Halo Models of Large Scale Structure
Asantha Cooray, Ravi Sheth
TL;DR
This paper presents the halo model as a unifying framework for nonlinear large-scale structure, decomposing matter statistics into contributions from virialized halos via 1-halo and 2-halo terms. It combines the spherical/ellipsoidal collapse physics, halo mass functions, and halo density profiles to predict power spectra, higher-order statistics, and cross-correlations for dark matter, galaxies, velocities, and weak lensing, extending to CMB secondary anisotropies. The model is validated against simulations and applied to a wide range of observables, including galaxy clustering, velocity fields, weak lensing covariances, SZ effects, and the nonlinear ISW effect, while acknowledging limitations like halo sphericity and substructure. The halo approach enables efficient, semi-analytic exploration of nonlinear regimes and provides a framework to interpret upcoming large-scale structure surveys and CMB experiments, with quantified non-Gaussian covariances and biasing relations. Overall, it serves as a powerful bridge between linear theory and fully nonlinear clustering, guiding interpretation of observations and informing galaxy formation and cosmological parameter studies.
Abstract
We review the formalism and applications of the halo-based description of nonlinear gravitational clustering. In this approach, all mass is associated with virialized dark matter halos; models of the number and spatial distribution of the halos, and the distribution of dark matter within each halo, are used to provide estimates of how the statistical properties of large scale density and velocity fields evolve as a result of nonlinear gravitational clustering.

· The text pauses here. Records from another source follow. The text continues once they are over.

Simulation summary

A neutral iridium monovacancy (V_Ir) (13-fold site) in TaIr₃Al₂ in P4/mmm, No. 123 (24-atom supercell, referenced to the pure elements) was studied in SCAN (remark: doubtful: it includes the strain energy of another functional's geometry), where its formation energy equals 3.2 eV. The (112̄0) surface of LaNiGa in P6₃/mmc, No. 194 (4.3 Å thick layer) was studied in HSE, where its density of states within about 0.2 eV of the Fermi level equals 0.696 states/eV per atom. Within HSE, a neutral selenium antisite on the sulfur site (Se_S) (site 2 of 2) in a sheet of Sb₂SSeTe (calculated in a cell of 20 atoms) is found to have an ionization energy of 5.3 eV. Within PET-OMAD-S (machine-learned potential), the neutral zinc self-interstitial (Znᵢ) in Sr₄Zn₃Ge in Pmm2, No. 25 (32-atom supercell, referenced to the pure elements) is found to have a formation energy of 0.4 eV. The (100) surface of CoNi2Zn in I4/mmm (3.5 Å film) was studied in r²SCAN, where its mean distance to the nearest neighbour equals 2.402 Å, its distance between the film's outermost nuclei equals 2.245 Å and its shortest distance between two atoms equals 2.371 Å. The (010) surface of K₂Ag₂GeSe₄ in Fddd, No. 70 (6.8 Å thick layer) was studied in HSE, where its ionization energy equals 5.5 eV. Zirconium replacing niobium (Zr_Nb) in ordered Ta₀.₅Nb₀.₅W in F4̄3m, No. 216 (1 out of 8) was studied in r2SCAN+SOC, where its density of states within about 0.4 eV of the Fermi level equals 0.736 states/eV per atom. The (0001) surface of Pd₂Sn₃ in P6₃/mmc, No. 194 (13.0 Å thick layer) was studied in WC (remark: doubtful), where its density of states within about 0.2 eV of the Fermi level equals 0.487 states/eV per atom. Within HSE, a neutral Zn vacancy (site 3 of 8) in Zn8S5SeTe2 in P3m1 (48-atom cell) (remark: doubtful) is found to have a net spin moment of the cell of 0.000 μB. Within HSE, the (110) surface of Sc₂IrAg in Fm3̄m, No. 225 (9.3 Å thick layer) is found to have a work function of 3.7 eV. The (101̄0) surface of ScNiAl in P6̄2m, No. 189 (5.9 Å thick layer) was studied in MACE-MPA-0 (machine-learned potential), where its surface energy equals 1.5 J/m2. A nanosheet of Ga₃TeSeS in Cm, No. 8 (1 layer thick) was studied in HISS+SOC, where its calculated band gap equals 2.5 eV. Within HSE, the (101̄0) surface of AuBi₂Sb in R3̄m, No. 166 (7.4 Å thick layer) is found to have a calculated band gap of 0.0 eV. Within HSE12s, the (100) surface of Ta₄Ru in I4/m, No. 87 (3.6 Å thick layer) is found to have a work function of 4.0 eV. Lanthanum replacing strontium (La_Sr) in Sr₂AuZn₄Ge₃ in C222, No. 21 (1 out of 6) was studied in r²SCAN, where its density of states within about 0.4 eV of the Fermi level equals 0.290 states/eV per atom. The (0001) surface of hcp elemental tin in P6₃/mmc, No. 194 (16.0 Å thick layer) was studied in HSE, where its density of states within about 0.2 eV of the Fermi level equals 0.545 states/eV per atom. The (10-11) surface of Ti6Ni7 in R-3m (8.1 Å film) was studied in GGA-PBEsol, where its net magnetic moment equals 0.1 μB/atom. Cd₂Zn₄S₅Te in P3, No. 143 was studied in PET-OMat-S (machine-learned potential), where its formation energy equals -0.7 eV/atom. A thin film exposing the (0001) face of BaPb₃ (thickness ≈ 14 Å) was studied in GGA-PBEsol, where its work function equals 3.2 eV. The (101̄0) surface of TaCo in P6₃/mmc, No. 194 (4.3 Å thick layer) was studied in GGA-PBEsol, where its density of states within about 0.2 eV of the Fermi level equals 1.481 states/eV per atom, its spin polarisation near the Fermi level equals -0.10 % and its largest spin moment on one atom equals 0.737 μB. The (110) surface of LiCaCoH₆ in F4̄3m, No. 216 (7.1 Å thick layer) was studied in DFT-LDA (remark: doubtful: it includes the strain energy of another functional's geometry), where its surface energy equals 0.7 J/m2. In substituting for Zn in YPdZn in P31m (1 in 9) was studied in HSE, where its substitution energy equals -0.4 eV. Within HSE, LiIn₂BiS₂ in I4̄m2, No. 119 is found to have a volume of 27 Å³/atom. Gadolinium replacing terbium (Gd_Tb) in Ba₂TbSbO₆ in Fm3̄m, No. 225 (1 out of 4) was studied in TASK, where its net spin moment of the cell equals 25 μB and its largest spin moment on one atom equals 6.725 μB.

- CH<sub>6</sub>N<sub>2</sub>OS (No. 14): r2SCAN+rVV10 mean Bader charge (C) 1.00 e, mean Bader charge (H) 0.52 e, mean Bader charge (O) -1.24 e, mean Bader charge (N) -1.32 e, mean Bader charge (S) -0.24 e
- GaH<sub>2</sub>Na<sub>3</sub>O<sub>9</sub>P<sub>2</sub> (No. 12): r2SCAN mean Bader charge (Na) 0.89 e, mean Bader charge (Ga) 2.09 e, mean Bader charge (H) 0.63 e, mean Bader charge (P) 3.87 e, mean Bader charge (O) -1.53 e
- CaIr<sub>4</sub>Si<sub>2</sub> (No. 136): r2SCAN mean Bader charge (Ca) 1.41 e, mean Bader charge (Ir) -0.82 e, mean Bader charge (Si) 0.93 e
- Ba<sub>3</sub>CF<sub>7</sub>O<sub>3</sub>Sc (No. 63): r2SCAN mean Bader charge (Ba) 1.73 e, mean Bader charge (Sc) 2.21 e, mean Bader charge (C) 2.34 e, mean Bader charge (O) -1.32 e, mean Bader charge (F) -0.83 e
- orthorhombic RuTe<sub>2</sub>: r2SCAN mean Bader charge (Ru) -0.05 e, mean Bader charge (Te) 0.03 e
- Ag<sub>4</sub>Al<sub>3</sub> (No. 8): r2SCAN mean Bader charge (Ag) -0.54 e, mean Bader charge (Al) 0.72 e
- Cu<sub>2</sub>Sc<sub>7</sub>Se<sub>2</sub> (No. 44): r2SCAN mean Bader charge (Sc) 1.26 e, mean Bader charge (Cu) -2.70 e, mean Bader charge (Se) -1.70 e
- C<sub>2</sub>CrGa<sub>2</sub>Mn<sub>3</sub> (No. 156): r2SCAN mean Bader charge (Cr) 1.00 e, mean Bader charge (Mn) 0.83 e, mean Bader charge (Ga) -0.33 e, mean Bader charge (C) -1.41 e
- V3Rh2Pt (Imma): r2SCAN mean Bader charge (V) 1.08 e, mean Bader charge (Rh) -0.99 e, mean Bader charge (Pt) -1.25 e
- Ti4Mo2Ga3C3 (C2/c): r2SCAN mean Bader charge (Ti) 1.50 e, mean Bader charge (Mo) 0.79 e, mean Bader charge (Ga) -0.72 e, mean Bader charge (C) -1.81 e
- Ca<sub>2</sub>Ga<sub>4</sub>Ni<sub>5</sub> (No. 69): r2SCAN mean Bader charge (Ca) 1.40 e, mean Bader charge (Ni) -0.52 e, mean Bader charge (Ga) -0.05 e
- La<sub>2</sub>Mg<sub>17</sub> (No. 194): r2SCAN mean Bader charge (La) 1.13 e
- AuIrMg<sub>2</sub> (No. 139): r2SCAN mean Bader charge (Mg) 1.62 e, mean Bader charge (Ir) -1.81 e, mean Bader charge (Au) -1.42 e
- C6H4CdNO5P (#14): r2SCAN+rVV10 mean Bader charge (N) -1.32 e, mean Bader charge (H) 0.25 e, mean Bader charge (Cd) 1.42 e, mean Bader charge (C) 0.37 e, mean Bader charge (P) 3.71 e, mean Bader charge (O) -1.40 e
- Ag<sub>3</sub>Br<sub>4</sub> (No. 141): r2SCAN+rVV10 mean Bader charge (Ag) 0.57 e, mean Bader charge (Br) -0.43 e
- AuCo<sub>2</sub>Se<sub>12</sub>Ta<sub>4</sub> (No. 12): r2SCAN+rVV10 mean Bader charge (Co) 0.24 e, mean Bader charge (Au) 0.02 e, mean Bader charge (Ta) 1.73 e, mean Bader charge (Se) -0.62 e
- Co<sub>3</sub>Ni<sub>4</sub> (No. 139): r2SCAN mean Bader charge (Co) 0.11 e, mean Bader charge (Ni) -0.08 e
- CaFeGe<sub>2</sub>Ru (No. 119): r2SCAN mean Bader charge (Ca) 1.40 e, mean Bader charge (Fe) 0.29 e, mean Bader charge (Ru) -0.58 e, mean Bader charge (Ge) -0.55 e
- Ir<sub>2</sub>NiZn<sub>3</sub> (No. 65): r2SCAN mean Bader charge (Ni) -0.06 e, mean Bader charge (Ir) -0.73 e, mean Bader charge (Zn) 0.51 e
- NbVNiIr (Pmmm): r2SCAN mean Bader charge (Nb) 1.06 e, mean Bader charge (V) 0.97 e, mean Bader charge (Ni) -0.51 e, mean Bader charge (Ir) -1.51 e
- RhSc<sub>2</sub>Si<sub>3</sub> (No. 8): r2SCAN mean Bader charge (Sc) 1.53 e, mean Bader charge (Rh) -1.59 e, mean Bader charge (Si) -0.49 e
- CuIrPdZr (No. 47): r2SCAN mean Bader charge (Zr) 1.77 e, mean Bader charge (Ir) -1.12 e, mean Bader charge (Pd) -0.63 e, mean Bader charge (Cu) -0.02 e
- GaNbTa<sub>2</sub> (No. 123): r2SCAN mean Bader charge (Ta) 0.31 e, mean Bader charge (Nb) 0.17 e, mean Bader charge (Ga) -0.78 e
- Ni5Pt7 (Pmmm): r2SCAN mean Bader charge (Ni) 0.33 e, mean Bader charge (Pt) -0.23 e
- CaZn<sub>9</sub>Zr<sub>2</sub> (No. 166): r2SCAN mean Bader charge (Ca) 1.35 e, mean Bader charge (Zr) 1.20 e, mean Bader charge (Zn) -0.42 e
- Cl<sub>2</sub>EuH<sub>6</sub>N<sub>2</sub> (No. 12): r2SCAN+rVV10 mean Bader charge (Eu) 1.60 e, mean Bader charge (N) -1.22 e, mean Bader charge (H) 0.41 e, mean Bader charge (Cl) -0.80 e
- As<sub>4</sub>CaY<sub>3</sub> (No. 13): r2SCAN+rVV10 mean Bader charge (Ca) 1.42 e, mean Bader charge (Y) 1.82 e, mean Bader charge (As) -1.72 e
- MoRh2Zn (P4/mmm): r2SCAN mean Bader charge (Mo) 0.81 e, mean Bader charge (Rh) -0.59 e, mean Bader charge (Zn) 0.37 e
- CsLiSnSe2 (C2/m): r2SCAN+rVV10 mean Bader charge (Cs) 0.78 e, mean Bader charge (Li) 0.87 e, mean Bader charge (Sn) 0.75 e, mean Bader charge (Se) -1.20 e
- HfPd<sub>3</sub>Zr (No. 12): r2SCAN mean Bader charge (Hf) 1.62 e, mean Bader charge (Zr) 1.55 e, mean Bader charge (Pd) -1.06 e
- Au<sub>2</sub>CuGaZn (No. 11): r2SCAN mean Bader charge (Cu) 0.19 e, mean Bader charge (Au) -0.63 e, mean Bader charge (Zn) 0.51 e, mean Bader charge (Ga) 0.55 e
- In<sub>8</sub>PdSn<sub>2</sub> (No. 12): r2SCAN mean Bader charge (Pd) -0.79 e, mean Bader charge (In) 0.17 e, mean Bader charge (Sn) -0.30 e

We first describe the model, and demonstrate its accuracy by comparing its predictions with exact results from numerical simulations of nonlinear gravitational clustering. We then present several astrophysical applications of the halo model: these include models of the spatial distribution of galaxies, the nonlinear velocity, momentum and pressure fields, descriptions of weak gravitational lensing, and estimates of secondary contributions to temperature fluctuations in the cosmic microwave background.